It has been a year of controversies, and also some panic for the IT industry and its employees. In an interview with BusinessLine , Infosys Executive Vice-President and HR head Richard Lobo clears the air on several issues, including compensation for CEO Vishal Sikka, and the growth of the sector.
Infosys has talked about hiring in the US. Does that mean hiring budgets will increase?
The plan is to hire in many geographies. We will be creating many development centres, not just in the US, but also Europe and some places in Asia-Pacific. The US centres will mirror India, but not in terms of scale. These will be close to the places where our clients are located, and will comprise locals. It will be a near-shore kind of model but instead of working from our client’s offices, it will be done out of Infosys’ offices. Most of the hires will be from campuses there. Yes, there will be a cost impact, but we will offset it with better business.
We are not asking anybody to leave because we do not want them. Around 0.25 per cent will leave on performance grounds. Some people feel entitled — that they belong to the next level. Unfortunately, their skillsets are not relevant to what our clients want. What they were doing a few years ago is not relevant any more. Those in their mid-30s are young enough to learn newer skills, but have to spend time in re-skilling, just as we are willing to invest in them. Traditionally, people at the bottom of the pyramid were getting more billed than those in the middle and at the top. We are trying to change that [to a scenario] where more people in the middle and senior levels can get billed.

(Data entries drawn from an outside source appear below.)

Computed values

Task: estimate the DFT-PBEsol result for diffusion of the Al vacancy along the Σ5 (210)[001] symmetric tilt grain boundary in CsCl-type RuAl (remark: not checked against measurements).
Answer: E$_m$ along [001] 1.55 eV and E$_m$ along [1-20] 2.79 eV

Q: What does RPBE give for Mo at the Σ7 (0001) twist grain boundary in hcp Ru (0.75 solute atoms per nm²) (remark: the same calculation in r2SCAN missed its lab check)?
A: The min. E$_{seg}$, E(most stable segregation site) − E(most stable site in bulk Ru) is -0.12 eV.

Task: estimate the ωB97M-V//ωB97X-D3(BJ) result for the gas-phase dissociative ionization e⁻ + SiMeCl3 → SiMeCl2 + Cl⁺ + 2 e⁻ (remark: not checked against measurements).
Answer: thermochemical reaction threshold ΔE(0 K) 17.87 eV

Task: estimate the hybrid DFT (HSE06) result for Si substituting for Hf complexed with C substituting for O in HfZrO$_4$ [Pc, no. 7] (atomically ordered alloy, global-minimum geometry for each charge state q) (remark: it may have changed its form; not checked against measurements).
Answer: formation energy at +2% (001) biaxial strain relative to the unstrained crystal, charge state +2, Fermi level at the valence band maximum -84 meV

Q: What does r2SCAN+rVV10 give for a surface O atom (bonded to Si, and to Hf of the adsorbate; 0.9 Å below the adsorbate-free surface's top heavy atom; one of 3 alike) beside reacted Hf(NEtMe)4 (split into C6H16HfN2 (on O and Si) and 2 × C3H8N (on Si)) on dried amorphous SiO$_2$ surface with strained, exposed Si and a free OH density of 1.4 nm⁻² (areal coverage of 0.69 per square nanometer) (remark: one small patch, and a learned potential made the glass; the surface is metastable, as it has a lower form; other products may be lower)?
A: The O–Si bond length is 1.59 Å and the surface–adsorbate O–Hf bond length is 2.05 Å.

Task: estimate the DFT-PBEsol result for structurally amorphous Cu$_{65}$P$_{35}$ (quenched from the melt) (remark: a learned potential made the glass).
Answer: DOS(E$_F$) 0.32 states/(eV atom)

Task: estimate the r2SCAN+rVV10 result for titanium cluster (n = 4) on a bare TiN(100) substrate (most stable structure located, not reacted with the substrate) (remark: this method missed its lab check).
Answer: −E$_{form}$ per atom of the adsorbed cluster, relative to isolated adatoms (positive = stable) 1.24 eV, reaction energy for cluster(N) → cluster(N−1) + isolated adatom, all adsorbed 2.32 eV, E$_f$/atom, referenced to the bulk metal 0.93 eV, per-atom atomization energy of the supported cluster, to free atoms and the bare surface 3.95 eV and E$_{frag}$ (2 + 2 atoms, fragments adsorbed) 2.31 eV

Task: estimate the DFT (r2SCAN) result for a lattice vacancy complexed with a substitutional C dopant in Ge (spin state with total moment 2 μB for defect charge -2 and 1 μB for defect charge -3) (remark: the spin is unsure; depends on the cell's size; one charge would lose its carrier to a band; such barriers missed their lab check, and real ones can be far lower).
Answer: classical activation energy for electron capture at charge -2, from the CC diagram 0.06 eV, Marcus barrier for electron capture in charge state -2 0.06 eV and Marcus barrier for hole capture in charge state -3 1.20 eV

Task: estimate the LAK on r2SCAN geometries result for a Zn atom (bonded to 4 O; 2.59 Å from the defect) at interstitial H (charge +1; as a hydroxyl; nearest metals In at 2.5 Å, Zn at 2.6 Å, Zn at 2.8 Å, Ga at 2.9 Å and Zn at 3.2 Å) in low-density amorphous InGaZnO$_4$ (5.53 g/cm³) (remark: such values missed their lab check; a learned potential made the glass).
Answer: ⁶⁷Zn quadrupolar coupling constant C_Q 25.9 MHz

Q: What does r2SCAN+rVV10 give for polar orthorhombic (Pca21) HfO2 with Y on 6.25% of the cation sites, Ce on 3.12% of the cation sites and compensating vacancies on 1.56% of the O sites (stress-free, one quasi-random Hf29Y2CeO63 cell, uniform polarization reversal with the polar and spacer layers swapping roles) (remark: this method missed its lab check; another path to the same state is lower; real films switch at far lower fields)?
A: The intrinsic coercive field from max. dE/dP along the path, forward switching is 16.8 MV/cm and the intrinsic coercive field from the maximum slope of the switching path, backward is 13.2 MV/cm.

Task: estimate the LAK on r2SCAN geometries result for an H atom (neighbours Ga at 1.64 Å (which has 3 O), In at 1.99 Å (3 O); nearest O at 2.66 and 2.72 Å) at an O vacancy holding two H (charge 0; as two H on metals; the missing O was bonded to 2 In, 1 Ga and 1 Zn; nearest metals In at 1.6 Å, Ga at 1.8 Å, Zn at 2.7 Å, In at 3.3 Å and Ga at 3.8 Å) in a-InGaZnO (In:Ga:Zn = 1:3:2) (remark: such values missed their lab check, which had only other elements; a learned potential made the glass; the structure isn't a minimum in HSE06; includes a lasting rearrangement of the glass).
Answer: ²H QCC (C_Q) 0.074 MHz and EFG tensor asymmetry 0.17

Q: What does rev-vdW-DF2 give for an ordered monolayer of the carboxylic acid C12H24O2 (R-COOH → RCOO* + ½ H2, R = undecyl) on bare Mo(110) surface (surface density 3.58 molecules per nm², 1 in each cell) (remark: this kind of calculation missed its lab check; such changes were mostly too negative; a carboxylate has bent over, and binds through its carbon too)?
A: The WF shift vs. uncoated substrate is -0.89 eV.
AlN (aluminium nitride), P replacing Al, charge state 0, orientational average by HSE06 (partly with r2SCAN force constants) + T-matrix and Boltzmann transport (remark: the same calculation in r2SCAN missed its lab check) => lattice thermal conductivity κ<sub>L</sub> (300 K, 1e17 defects/cm³) 339 W m⁻¹ K⁻¹, phonon heat conductivity for 1 × 10¹⁸ defects per cubic centimetre at 300 K 328 W m⁻¹ K⁻¹, lattice thermal conductivity (LTC) with 1 × 10^19 defects/cm^3 at T = 300 K 269 W m⁻¹ K⁻¹, κ<sub>L</sub> at 300 K with 1 × 10²⁰ defects/cm³ 138 W m⁻¹ K⁻¹, κ<sub>L</sub> at 300 K with 1 × 10²¹ defects/cm³ 48.9 W m⁻¹ K⁻¹
GaP (gallium monophosphide), Ge replacing P, lowest-energy configuration for each charge state by HSE (remark: not checked against measurements) => (0/-1) acceptor level above the valence band 0.26 eV, ∂(ε(0/-1) − E<sub>VBM</sub>)/∂P -5 meV/GPa, pressure coefficient of the depth of the (0/-1) charge transition level below the conduction band edge -15 meV/GPa [measured: GaP (zincblende, F-43m): defect level above the valence band 0.265 eV (for Ge, shallow acceptor, P site)]
InGaZnO<sub>4</sub>:W (R3m, 11.1% substitution on the In site, [W] = 1.4×10²¹ cm⁻³), crystalline, Ga and Zn in distinct layers, ordered neutral dopants, lattice constants fixed at pristine r2SCAN values, dopant site symmetry m, SOC neglected by LAK on r2SCAN geometries (remark: the same calculation in HSE06 missed its lab check; dopant states pin the Fermi level, so the carrier count is an estimate) => rigid-band blue shift of the absorption edge of the undoped host at the same electron density 0.754 eV, optical effective mass of the undoped host in the rigid-band approximation at the same electron concentration 0.357 m0, bare plasma energy for the same number of electrons in the rigid bands of the undoped host 1.36 eV
clean NiAl(110) surface, Si atom (bonded to 2 N and 2 C) of intact adsorbed SiMe2(NMe2)2, adsorption density 1.08 nm⁻² by r2SCAN on r2SCAN+rVV10 geometries => net Bader charge of the silicon atom in the ground state 2.90 e
the reaction Ru(cymene)(tmm)* → Ru(cyclo[C(CH(CH3)2)CHCHC(CH2)CHCH])(tmm)* + H* on Ru(0001) precovered with 5.0 H per nm², 1.59 nm² cell, cymene: p-cymene, tmm: trimethylenemethane by harmonic transition-state theory on RPBE//rev-vdW-DF2 (remark: the search may have missed a lower arrangement of the layer; any barrier to entering the layer is left out; may be too fast, as any rise to the separated fragments isn't counted) => log10(s<sub>r</sub>) at 300 °C, with s<sub>r</sub> the reactive sticking coefficient without blocking by the layer -18.0
an extra Ca atom in amorphous SiBCN with 8% H, charge +2, mean over cells' lowest sites by r²SCAN (remark: the glass is a bond-switching model; the guest binds to a flaw of the glass in some cells) => atoms-in-molecules (AIM) charge on Ca 1.52 e, net spin magnetization 0 μ_B
alpha-quartz SiO2 in P3221, Tc on Si's site, charge +2, spin 1/2, about C2 symmetry, nucleus: Si with 4 O at 1.58 to 1.74 Å, 3.28 Å from the atom with the most spin, mean of 2 alike by HSE (remark: the isotropic part lacks core polarization) => isotropic hyperfine interaction with the ²⁹Si nucleus -2.84 MHz, anisotropic part b of the silicon-29 hyperfine interaction (where A∥ = a + 2b) -0.90 MHz
amorphous In-Ga-Zn-O (In:Ga:Zn = 1:2:1), O atom (bonded to 3 In and 1 Ga; 3.90 Å from the defect) at interstitial H (charge -1; as a hydroxyl; nearest metals In at 2.5 Å, In at 2.6 Å, In at 2.6 Å, Ga at 2.9 Å and In at 3.0 Å) by r²SCAN (remark: not checked against measurements; a learned potential made the glass; it may ionize in a larger cell; metals trap two of the electrons, and in HSE06 such forms are almost never as stable as charge +1; includes a lasting rearrangement of the glass; without the cell's charged background, about 0.2 eV higher per unit of positive charge; with the core hole its sign may differ) => initial-state O 1s core-level binding energy shift relative to the O average in the defect-free film 0.75 eV, ΔE<sub>B</sub>(O 1s, initial state) with respect to the same site in the defect-free cell -0.01 eV
(100) slab in vacuum with 6 cation layers cleaved from bulk θ-Al<sub>2</sub>O<sub>3</sub> (space group C2/m), 2×1 slab supercell, top and bottom each binding 1 NH<sub>3</sub> per 33 Å² cell, (hkl) in the 11.8 × 2.9 × 5.6 Å setting by one-shot HSE06 on r2SCAN+rVV10 orbitals and geometries (remark: not checked against measurements; sensitive to the arrangement of H; the k-mesh can miss a band edge) => electron affinity E<sub>vac</sub> − E<sub>C</sub> (bulk E<sub>C</sub>, avg. of both faces) -1.36 eV
MoO<sub>2</sub>I<sub>2</sub> in No. 15 by RPBE//rev-vdW-DF2 (remark: not checked against measurements; has imaginary modes) => heat of formation (from solid Mo and O₂ gas and I₂ gas) -1.0 eV/atom
clean (110) surface of tungsten, tricarbonyl(trimethylenemethane)ruthenium adsorbed on a full inhibitor layer of 3-hexyne (bound by hexyne → C6H9* + ½ H2; 3.4 per nm²), less one molecule per cell,, cell footprint 1.48 nm², gas pressure set to 10 Pa by transition-state theory on rev-vdW-DF2//r2SCAN+rVV10 (remark: not checked against measurements; with estimated vibrations) => base-10 logarithm of the equilibrium fractional coverage of the intact adsorbate at 250 °C, without reactions -6.7
vanadium-doped 2H-MoSe<sub>2</sub> (P63/mmc) at a doping level of 5.0×10²⁰ atoms/cm³ (3.12% Mo-site substitution), layered bulk, periodic dopants (q = 0), undoped r2SCAN+rVV10 cell, w/o SOC by r2SCAN on r2SCAN+rVV10 geometries (remark: not checked against measurements; the sampled k-points may miss some valleys) => Fermi level position below the valence band maximum of the undoped host at the same hole concentration with a jellium background 0.239 eV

What has been the total attrition rate, and how much of it is involuntary?
Total attrition stands at 13.5 per cent and involuntary attrition is 1.27 per cent of that. But there has been no drastic change in attrition. We continue to hire from campuses across the country, and we have given them joining dates and they are being inducted.
Do you believe that automation and AI will actually reduce the number of jobs in the IT sector?
Automation will, in fact, create more jobs. But what it is doing is, the [new] job is not necessarily [being] created for the same person in the same place. Certain sets of jobs will not exist. For example, an engineer monitoring faults in the network will be redundant. Instead, different jobs will be created in other places. Whether the same person can do the job is the question, and that is where re-skilling comes in. Any activity which is repetitive will go away.
H1 Visa applications have come down. What could be the reasons for that?
See, the US government has not changed the numbers. We have applied for lesser numbers. It is because we took into consideration the centres we are opening abroad, and especially in the US. It is a call you have to take, on how much you want to apply. If it is not us, somebody else will. H1 is transferable and it can be passed on. The US government has not done anything to change the numbers.
Infosys has delayed increments.
This is not the first time we have done this. We don’t always [dole out] payout increments in July. In fact, there were a couple of years when we didn’t do it all. We did not have a clear visibility at that time to commit to a particular budget number. If we had more visibility, we would have certainly done it. This year, we said we will not do any average hikes. We have that much better predictability of talent now: we now know who the performers are, and who are being billed better. That data is available now. We want to give a better hike to good performers. People will get a hike in July. Out of that, some will get hikes which are in double digits. We will get into the lower levels first and that is a conscious decision.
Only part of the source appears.